Wednesday, 14 January 2015

Wednesday Snippet - Blood Witch

This is Tristesse, my tricky demon
So I decided, post Anti-Nano, that I'd quite like to keep sharing snippets every Wednesday. I didn't do it in December because life just got in the way and I didn't actually do much writing until I finished work for the Christmas break. And then I decided I'd write this quick little novella, Blood Witch, over that two-week period because it would be a fast, fun project.

Well, it's not that little any more and it's definitely not getting finished up fast, but it is fun, so that's what I'm working on right now. I know, I know. There was a list. This isn't on it. I don't care. It's fun! It's got demons and witches and murder and it's just super. So before I tackle the list, I'm going to finish Blood Witch.

Anyway, here's a taster. Read on!

Lola loved her cottage. It had belonged to her family for generations. She'd redecorated when she moved in, getting rid of the patterned wallpaper and blush-pink carpets her grandmother had loved, and replacing them with natural, neutral colours. Otherwise it was the same as it had been for years: the open fireplace stacked with rough-chopped kindling, the kitchen full of spices, dried herbs, and bunches of lavender hanging from the ceiling. She'd kept all the antique dining room furniture, restored the old rocking chair, and polished the wooden floorboards until they glowed.

It was cosy, homely, and most of all it was hers. When Tristesse swept in, holding her skirts off the floor like a queen entering a hovel, Lola died a little inside.

“This is small,” Tristesse said, looking around.

“You asked for a sanctuary, not a palace,” Lola reminded her.

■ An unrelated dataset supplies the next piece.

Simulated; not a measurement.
{"formula": "BSb", "space_group": "F-43m", "property": "relaxed structure and ground state", "method": {"name": "PBEsol", "program": "VASP 6.6.1", "in_general": "The crystal is relaxed with density functional theory in VASP, a plane-wave PAW code, using PBEsol, a GGA functional, with spin. DFT starts from a learned potential's guess (PET-MAD or PET-OMat) where that lies near the starting structure, and from the starting structure too where the guess goes far. A few collinear magnetic orders are tried wherever a moment survives, and the relaxation keeps the starting symmetry unless such an order lowers it. All this is at 0 K, for perfectly ordered crystals, without zero-point energy, spin–orbit coupling, a Hubbard U or long-range dispersion forces. VASP gives the energies, forces and stresses, and our own optimiser moves the atoms and the cell, with the stress corrected for the finite cutoff."}, "structure": {"cell": {"a": 5.222}, "sites": [["B", "4a", 0, 0, 0], ["Sb", "4c", 0.25, 0.25, 0.25]], "relaxed_in": "PBEsol", "starting_structure": "a calculated one from the Materials Project", "before_relaxation": {"space_group": "F-43m", "cell": {"a": 5.282}, "sites": [["B", "4a", 0, 0, 0], ["Sb", "4c", 0.25, 0.25, 0.25]]}}, "values": {"volume_Å3_per_atom": 17.8, "density_g_per_cm3": 6.18, "formation_energy_eV_per_atom": 0.364, "band_gap_eV": 0.66, "least_direct_gap_eV": 2.7, "magnetic_order": "none"}, "notes_on_the_results": {"notes": ["Relaxed BSb: space group F-43m, 2 atoms in the primitive cell, 17.80 Å³ per atom, 6.18 g/cm³", "Neighbours: B has 4 Sb at 2.26 Å. Sb has 4 B at 2.26 Å [SbB₄ tetrahedron]. The shortest Sb–Sb distance is 3.69 Å.", "Formation energy: 0.364 eV per atom, from α-rhombohedral B (space group R-3m) and rhombohedral Sb (space group R-3m).", "Magnetism: no moments survive from a start with parallel spins.", "Band gap (PBEsol): 0.66 eV, indirect, from Γ to a point near k = (0.89, 0, 0). The least direct gap is 2.70 eV, at Γ. Here k is in the reciprocal axes of the conventional cell."]}, "run_times": {"this_calculation": ["The learned potential PET-MAD, first guess at the structure, which DFT may not use (2 atoms): 13 s on 4 vCPUs (AMD EPYC).", "VASP, PBEsol single point, 2 runs (2 atoms): 7 s (8×8×8 k-mesh) and 8 s (5×5×5 k-mesh, spin-polarised, light settings) on 16 vCPUs.", "The learned potential PET-OMat, finite-difference Hessian to precondition DFT's relaxation (2 atoms): 10 s on 4 vCPUs (AMD EPYC).", "VASP, PBEsol relaxation (2 atoms, 7×7×7 k-mesh, 3 steps): 20 s on 16 vCPUs (AMD EPYC).", "VASP, PBEsol single point with band energies (2 atoms, 8×8×8 k-mesh, bands at 140 k-points): 11 s on 16 vCPUs (Intel Xeon).", "Together these used 14 vCPU-minutes."]}}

“I wasn't insulting it, just stating a fact.” Tristesse slipped out of her boots, leaving them neatly against the wall in the hallway, and went off to explore. Lola followed. She was feeling less intimidated and more like she'd unexpectedly adopted a very big cat. She had to keep reminding herself of that flare of dark, chilling power she'd felt from Tristesse. There was nothing tame about her.

Tristesse was in the kitchen, opening jars of spices to sniff. She was chewing on a sprig of lavender. Lola resisted the urge to scream what are you? at her and instead set the kettle to boil. Their exchanges at the coffee shop and on the way here had made it clear she'd get nothing by pushing at Tristesse. So even though she burned to demand answers about Isako and Tristesse herself, she forced herself to act nonchalant, like bringing wandering goth princesses home was an everyday occurrence.
“Can I get you a cup of tea?” she asked.

Tristesse put away the jar of cinnamon she'd been sniffing. “Is it green?”

“It's Lady Grey.”

“Is it good for me?”

“I don't think it has any overt health benefits, no.”

“Very well.” Tristesse nodded and took a seat at the kitchen table. “You practice magic.”

Lola dropped a teabag in the sink, caught off guard by the statement. Maybe she shouldn't have been, but Tristesse's direct manner wasn't something she experienced often. Once she'd left the Choir, she'd rarely mixed with other magic-users. Even she did, there was usually this odd dancing around the topic, while people sized each other up, tried to decide if their secrets were safe or if they'd be mocked for them.

“Yes,” she said, rescuing the teabag. “And you?”

“What kind of magic? Thelemic magick used to be very popular.”

“Not since Aleister Crowley died, I don't think.” Lola glanced at Tristesse over her shoulder. The other woman was still chewing on her sprig of lavender and toying with a pile of ribbons and scraps of lace on the table. She'd picked up a long strip of sky-blue ribbon and was winding it around her fingers with a look of serious concentration.

“Your friend was not a practitioner.”

“No,” Lola said, heart aching. “She was a client of mine. I was doing magic for her.”

“What do you know already? You followed me from her home; you know something.” Tristesse held her hand up to admire the ribbon, then carefully began unwinding it again.

Lola swallowed. Her throat felt raw and dry all of a sudden. “She was killed for a ritual, a blood ritual, to open a gateway.”

“Know a lot about blood magic? You don't look much like a necromancer.”

“They're not the same thing,” Lola said.

“They go hand-in-hand. If you start down one path, you'll likely walk the other eventually.” Tristesse wagged a finger at Lola.